Basically it's a flaw in the design of Java IMO which allows static members (methods and fields) to be referenced as if they were instance members. This can be very confusing in code like this:
Thread newThread = new Thread(runnable);
newThread.start();
newThread.sleep(1000);
That looks like it's sending the new thread to sleep, but it actually compiles down into code like this:
Thread newThread = new Thread(runnable);
newThread.start();
Thread.sleep(1000);
because sleep is a static method which only ever makes the current thread sleep.
Indeed, the variable isn't even checked for non-nullity (any more; it used to be, I believe):
Thread t = null;
t.sleep(1000);
Some IDEs can be configured to issue a warning or error for code like this - you shouldn't do it, as it hurts readability. (This is one of the flaws which was corrected by C#...)

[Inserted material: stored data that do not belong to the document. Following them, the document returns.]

Calculations on Cu2BaGeO4 [P-3m1] with MACE-MPA-0 (machine-learned potential) yield a shear modulus (Hill average) of 9.79 GPa, a Young's modulus (Hill average) of 27.62 GPa, an elastic constant C11 of 44.31 GPa, an elastic constant C12 of 35.76 GPa, an elastic constant C13 of 52.95 GPa and an elastic constant C33 of 203.3 GPa.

Simulation summary

compound & symmetry & case & functional & remark & result \\
\hline
Al$_3$Sc & #221 & tantalum diffusing by the vacancy mechanism, substitutional on the Al site, paired with an Al vacancy, chemical potentials limited by the elemental phases or spontaneous vacancy formation, competing compounds neglected & RPBE on r²SCAN geometries & the same calculation in r2SCAN missed its lab check; sensitive to the numerical settings; diffusion in real samples may be far faster & activation energy for diffusion including vacancy formation in the aluminum-rich limit 2.71 eV; activation energy for diffusion including vacancy formation in the scandium-rich limit 2.13 eV \\
Ti$_2$AlC & #194 & ruthenium diffusing by the vacancy mechanism, substituting for Al, as a complex with a vacant Al site & optB86b-vdW on r²SCAN geometries & the same calculation in r2SCAN missed its lab check; a lower path may be missing; diffusion in real samples may be far faster & activation energy of diffusion with equilibrium vacancies, referenced to bulk Al 3.55 eV \\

There is no problem there. Static methods can only access static fields and call other static methods as you have stated. Nothing in your examples does otherwise.
Non-static methods can access both static and non-static methods and fields. Again, none of your examples violate that.
The Sub.temp and s.temp are equivalent and you can use both, it means the same. But 1st is better one because suggests it's a static field.
a static method specifically in Java can have access only to static fields or other static methods declared within the same class
Or its superclass.
I don't see any violation here, you can access static fields/methods via its concrete object or class name. both refer to the same thing.
Where do you see a non-static field or method being accessed by static code? Everything seems perfectly fine to me.
Perhaps what's confusing you is that static fields and methods can be accessed through instances as well as through the class name? It's certainly a big ugly and many consider it bad design, but that's all.